Using Indexer Clustering 7.0.4 and after some network outage issues I am getting 8600+ buckets with below pending fixup status for more than 2 days.
Cannot fix up primary restoration as previous mask change is in progress; Previous mask change in progress;
Any idea of the root cause and how to fix it ?
If you are seeing many deleteBucket messages as the below one in your cluster peer's splunkd.log then you might be hitting SPL-146575 which is fixed in 6.6.8, 7.0.5, 7.1.2 and 7.2.0
INFO CMSlave - deleteBucket bid=xxx~111~yyyyy, frozen=true
The problem here is that there is a mismatch between what buckets the cluster master thinks cluster peers have and what cluster peers actually have.

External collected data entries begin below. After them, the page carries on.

crystal & functional & result \\
\hline
F-43m TiPtGe(100) on I4mm BaSrTi2O6(110) [perovskite (100)] & ML-r2SCAN+rVV10 with HSE06 band edges & valence band offset of TiPtGe with respect to BaSrTi2O6 2.89 eV \\
Ba4Ta2O9(0001)/Ba2HfO4(010) [P2_1/c] interface & ML-r2SCAN+rVV10 with HSE06 band edges & valence band offset of Ba4Ta2O9 with respect to Ba2HfO4 -0.08 eV \\
cesium oxide (0001)/silicon(111) interface, fit 2 & ML-r2SCAN+rVV10 with HSE06 band edges & valence band offset of Cs2O with respect to Si -0.02 eV \\
P42/nmc ZrO2(101) on R-3m RbLaSe2(10-11) & ML-r2SCAN+rVV10 with HSE06 band edges & valence band offset of ZrO2 with respect to RbLaSe2 -2.53 eV \\
Fm-3m CaS(100) on F-43m BN(110) & ML-r2SCAN+rVV10 with HSE06 band edges & valence band offset of CaS with respect to BN 2.15 eV \\
cubic lead titanate (110)/aluminum arsenide (110) interface & ML-r2SCAN+rVV10 with HSE06 band edges & valence band offset of PbTiO3 with respect to AlAs -2.19 eV \\
C2221 BaNb2O6(010) on P63/mmc SrIn2P2(0001) & ML-r2SCAN+rVV10 with HSE06 band edges & valence band offset of BaNb2O6 with respect to SrIn2P2 -3.67 eV \\
F-43m CdTe(100) on Fd-3m Si(111) & ML-r2SCAN+rVV10 with HSE06 band edges & valence band offset of CdTe with respect to Si -0.50 eV \\
cadmium tin phosphide (110)/titanium dioxide (110) [P4_2/mnm] interface & ML-r2SCAN+rVV10 with HSE06 band edges & valence band offset of CdSnP2 with respect to TiO2 2.29 eV \\
CuBS2(101)/lutetium oxide (100) interface & ML-r2SCAN+rVV10 with HSE06 band edges & valence band offset of CuBS2 with respect to Lu2O3 2.12 eV \\
RbLuO2(0001)/barium molybdate (001) interface & ML-r2SCAN+rVV10 with HSE06 band edges & valence band offset of RbLuO2 with respect to BaMoO4 4.42 eV \\
barium zincate (10-10)/silver aluminum selenide (101) interface & ML-r2SCAN+rVV10 with HSE06 band edges & valence band offset of BaZnO2 with respect to AgAlSe2 -1.15 eV \\
bismuth trifluoride (101)/magnesium sulfide (100) interface, fit 2 & ML-r2SCAN+rVV10 with HSE06 band edges & valence band offset of BiF3 with respect to MgS -3.17 eV \\
calcium chloride (010)/La2TiO5(100) interface & ML-r2SCAN+rVV10 with HSE06 band edges & valence band offset of CaCl2 with respect to La2TiO5 -0.24 eV \\
CaNb2O4(010)/Cu2HgSiSe4(010) interface & ML-r2SCAN+rVV10 with HSE06 band edges & valence band offset of CaNb2O4 with respect to Cu2HgSiSe4 0.88 eV \\
cubic zinc sulfide (110)/calcium sulfide (100) interface & ML-r2SCAN+rVV10 with HSE06 band edges & valence band offset of ZnS with respect to CaS 0.00 eV \\
potassium hydride (110)/lead telluride (100) interface & ML-r2SCAN+rVV10 with HSE06 band edges & valence band offset of KH with respect to PbTe -1.92 eV \\
hafnium silicate (110)/ZnO2H2(101) interface & ML-r2SCAN+rVV10 with HSE06 band edges & valence band offset of HfSiO4 with respect to ZnO2H2 -0.56 eV \\
P2/c LuTaO4(010) on P-6m2 InSe(0001) & ML-r2SCAN+rVV10 with HSE06 band edges & valence band offset of LuTaO4 with respect to InSe -3.09 eV \\
bismuth oxyselenide (103)/AgScOS(001) [P4/nmm] interface & ML-r2SCAN+rVV10 with HSE06 band edges & valence band offset of Bi2O2Se with respect to AgScOS -0.68 eV \\
zinc oxide (11-20)/potassium auride oxide (110) interface & ML-r2SCAN+rVV10 with HSE06 band edges & valence band offset of ZnO with respect to K3AuO -2.00 eV \\
magnesium chloride (0001)/Zn3Mo2O9(001) interface & ML-r2SCAN+rVV10 with HSE06 band edges & valence band offset of MgCl2 with respect to Zn3Mo2O9 -1.65 eV \\
lithium iodide (100)/lead chloride (001) interface & ML-r2SCAN+rVV10 with HSE06 band edges & valence band offset of LiI with respect to PbCl2 1.59 eV \\
iridium triphosphide (110)/red lead (100) interface & ML-r2SCAN+rVV10 with HSE06 band edges & valence band offset of IrP3 with respect to Pb3O4 1.78 eV \\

Predictions of a model fitted to DFT (not first-principles results).

ML-r2SCAN+rVV10 with HSE06 band edges run on film of P-3m1 magnesium iodide (0001) on P4/nmm lanthanum oxyfluoride (001) finished: valence-band edge of MgI2 above that of LaOF = 0.0 eV
ML-r²SCAN run on L21 Pd2MnIn finished: elastic shear modulus = 31 GPa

Formula  Symmetry  System  Method  Remark  Result
CdLaScZrO₆  Pc, monoclinic  -  ML-r²SCAN  without LO-TO splitting  highest zone-center phonon 706 cm⁻¹
KReO₄ (potassium perrhenate)  I4₁/amd, tetragonal  (110) face  ML-r²SCAN  -  surface energy 0.18 J/m²
RbCeF5  P4/mmm  -  ML-r²SCAN  -  shear modulus 22.1 GPa
La₄GeP₂  I4̄2d, tetragonal  -  ML-r2SCAN+rVV10, quasi-harmonic to first order  -  mean linear thermal expansion at 300 K by r2SCAN 10.9 10⁻⁶/K
KLiIrF₆  P312, trigonal  -  ML-r²SCAN  -  estimated band gap 0.52 eV
Na2Li3TiN3  Imm2  -  ML-r²SCAN  -  formation energy -0.80 eV per atom
monolayer PdSe2 on NiSi2(111)  -  -  ML-r2SCAN+rVV10 with HSE06 band edges  this method failed a lab check  electron barrier 0.98 eV
HfZrP₄O₁₂F₄  P3̄m1, trigonal  -  ML-HSE06  -  estimated band gap 6.03 eV
LaMgPO  R3̄m, rhombohedral  -  ML-r²SCAN  -  shear modulus 52 GPa
Fe₄Ni₄Sb₃As₃(0001)  R3m, rhombohedral  -  ML-RPBE  -  adsorption energy of H by RPBE 0.01 eV
Mo₁₂CoSi₃  Pmmm, orthorhombic  Si_Mo + Mo_Si antisite pair, charge: 0  ML-r²SCAN  -  energy to exchange two nearby atoms 1.46 eV
ZrRu₆N₅(010)  Cmmm, orthorhombic  -  ML-RPBE  -  adsorption energy of N by RPBE 0.45 eV
MgGeP2  P-4m2  C on P's site  ML-r2SCAN with HSE06 band edges  further charges may be stable  transition level above valence band (0/-1) 0.20 eV
CdFe₂O₄ (cadmium ferrite)  Fd3̄m, cubic  Cd vacancy (Vac_Cd) diffusion, ion charge: 2, path: the easiest  ML-r2SCAN on a learned potential's paths  -  migration barrier 0.61 eV
Fm-3m ZrB12(100) on Pbcn W2C(010)  -  -  ML-r2SCAN+rVV10  this method failed a lab check  work of separation 5.12 J/m²
BaMnAgP  P4/nmm, tetragonal  -  ML-r²SCAN  -  shear modulus 21.9 GPa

{"compound": "Sc3WMo2C6", "space_group": "#8", "method": "ML-r2SCAN meta-GGA", "estimated bandgap energy [eV]": 0.00}
{"compound": "RbNpTeS", "space_group": "#160", "method": "ML-r²SCAN+rVV10", "estimated bandgap energy [eV]": 0.81}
ML estimates for real and hypothetical materials

ML-r2SCAN+rVV10 gives CuAu(101) on CaO(110) (rock salt structure) (remark: this method failed a lab check) a work of separation of 1.38 J/m2.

{"compound": "Ba2Fe2O5", "space_group": "Ima2", "method": "ML-r2SCAN+U and HSE06", "vibrational part of the static dielectric constant": 16.2}
{"compound": "Sr2MoO5", "space_group": "C2", "method": "ML-r2SCAN", "vibrational part of the static dielectric constant": 5.9}
{"compound": "CuMg2F6", "space_group": "P42/mnm", "method": "ML-r2SCAN and HSE06", "vibrational part of the static dielectric constant": 3.54}
{"compound": "BaC12H12", "space_group": "P31c", "method": "ML-r2SCAN", "vibrational part of the static dielectric constant": 0.86}
{"compound": "CuInW2O8", "space_group": "C2/c", "method": "ML-r2SCAN", "vibrational part of the static dielectric constant": 10.5}
{"compound": "Sr4Zr3TiO12", "space_group": "P-1", "method": "ML-r2SCAN", "vibrational part of the static dielectric constant": 76}
{"compound": "NdSbO4", "space_group": "C2/c", "method": "ML-r2SCAN", "vibrational part of the static dielectric constant": 10.2}
{"compound": "CsRbSiS3", "space_group": "P4mm", "method": "ML-r2SCAN", "vibrational part of the static dielectric constant": 3.29}
{"compound": "Rb2Nb2Al3Ag6B3Se18", "space_group": "I-4", "method": "ML-r2SCAN", "vibrational part of the static dielectric constant": 2.63}
{"compound": "ZrMgCo(SiO4)2", "space_group": "P-1", "method": "ML-r2SCAN+U and HSE06", "vibrational part of the static dielectric constant": 7.3}
{"compound": "NiMg2F6", "space_group": "P42/mnm", "method": "ML-r2SCAN and HSE06", "vibrational part of the static dielectric constant": 2.91}
{"compound": "Cs2Ag2Sn2BrF15", "space_group": "Ccce", "method": "ML-r2SCAN", "vibrational part of the static dielectric constant": 4.20}
{"compound": "BaZnGaF7", "space_group": "P21/c", "method": "ML-r2SCAN", "vibrational part of the static dielectric constant": 7.1}
{"compound": "NaBiIn4O8", "space_group": "F-43m", "method": "ML-r2SCAN", "vibrational part of the static dielectric constant": 9.4}
{"compound": "TiTeSe2O8", "space_group": "C2/c", "method": "ML-r2SCAN+rVV10 and HSE06", "vibrational part of the static dielectric constant": 19.2}
{"compound": "Nd2Ag2O2SeS", "space_group": "P4mm", "method": "ML-r2SCAN", "vibrational part of the static dielectric constant": 15.5}
{"compound": "Pb2Co(OH)6", "space_group": "P21/c", "method": "ML-r2SCAN+U and HSE06", "vibrational part of the static dielectric constant": 13.2}
{"compound": "CuZn2F6", "space_group": "P42/mnm", "method": "ML-r2SCAN and HSE06", "vibrational part of the static dielectric constant": 4.8}
{"compound": "Fr6CsPb4Cl21", "space_group": "P-1", "method": "ML-r2SCAN+rVV10 and HSE06", "vibrational part of the static dielectric constant": 4.40}
{"compound": "Cu2N2O7", "space_group": "C2/c", "method": "ML-r2SCAN and HSE06", "vibrational part of the static dielectric constant": 2.54}
{"compound": "Cu2Mg(AsO4)2", "space_group": "P1", "method": "ML-r2SCAN and HSE06", "vibrational part of the static dielectric constant": 4.7}
{"compound": "CaSn3Te4", "space_group": "I-43m", "method": "ML-r2SCAN", "vibrational part of the static dielectric constant": 118}
{"compound": "ZnHfN2", "space_group": "Pna21", "method": "ML-r2SCAN", "vibrational part of the static dielectric constant": 6.6}
{"compound": "KCo2Se3", "space_group": "P21/m", "method": "ML-r2SCAN", "vibrational part of the static dielectric constant": 5.0}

Neural-network predictions (not calculations)

Task: estimate the ML-r²SCAN+rVV10 result for Sr₂CoAs₁₂Se₂₁ (space group #15).
Answer: E_form -0.33 eV/atom

Task: estimate the ML-r²SCAN+rVV10 result for γ′-Cu₃Al (100) on a cubic RbF (100) substrate (remark: this method failed a lab check).
Answer: work of separation (WoS) 0.43 J m⁻²

Task: estimate the ML-r²SCAN with HSE06 band edges result for Be at the B position in SrB₂O₄ (space group #60) (remark: further charges may be stable).
Answer: (0/+) level relative to the valence band maximum 0.44 eV

Q: What does ML-r2SCAN give for a-Si₀.₅₂B₀.₂₇Ge₀.₁₄Ba₀.₀₇O₁.₈ (remark: a learned potential made the glass)?
A: The ε_s is 4.89.

Task: estimate the ML-r²SCAN+rVV10 result for the Hf (0001)–WSi₂ (001) interface (remark: this method failed a lab check).
Answer: interfacial cleavage energy 4.43 J m⁻²

Task: estimate the ML-r2SCAN result for the (011) face of Ca₈InCu₁₅Sn₉ (space group #63).
Answer: work function Φ 3.61 eV

Task: estimate the ML-r²SCAN+rVV10 with HSE06 band edges result for a perovskite YScO₃ (100)/tetragonal SrHCl (001) stack, fit 2.
Answer: valence band offset ΔE_v (positive if lower in SrHCl) -0.51 eV

Task: estimate the ML-r²SCAN with HSE06's shift result for a-Zr₀.₆₇Si₀.₃₃Ox (remark: a learned potential made the glass; this method failed a lab check).
Answer: predicted E_Tauc 5.35 eV

Task: estimate the ML-r2SCAN result for Ag3Pb on amorphous ZrO2 (remark: a learned potential made the glass).
Answer: work of separation with slabs frozen at the interface geometry 0.37 J m⁻²

Q: What does ML-r²SCAN+rVV10 with HSE06 band edges give for P21/c LaTaO4(100) on Fd-3m Lu2Sn2O7(110)?
A: The valence band offset ΔE_v (positive if lower in Lu₂Sn₂O₇) is 0.07 eV.

Q: What does ML-r2SCAN give for YTa2Ge2 (space group I4/mmm)?
A: The predicted band gap E_g is 0.00 eV.

Task: estimate the ML-HSE06 result for C₁₆H₁₈N₂Zn (space group #2).
Answer: predicted band gap E_g 3.41 eV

If you can not upgrade to 7.0.5 or later to get the fix then please make sure all your cluster peers are up and running without any issues and then restart your cluster master to workaround the issue.
Restarting Cluster Peers will fix the issue.
If you are seeing many deleteBucket messages as the below one in your cluster peer's splunkd.log then you might be hitting SPL-146575 which is fixed in 6.6.8, 7.0.5, 7.1.2 and 7.2.0
INFO CMSlave - deleteBucket bid=xxx~111~yyyyy, frozen=true
The problem here is that there is a mismatch between what buckets the cluster master thinks cluster peers have and what cluster peers actually have.
If you can not upgrade to 7.0.5 or later to get the fix then please make sure all your cluster peers are up and running without any issues and then restart your cluster master to workaround the issue.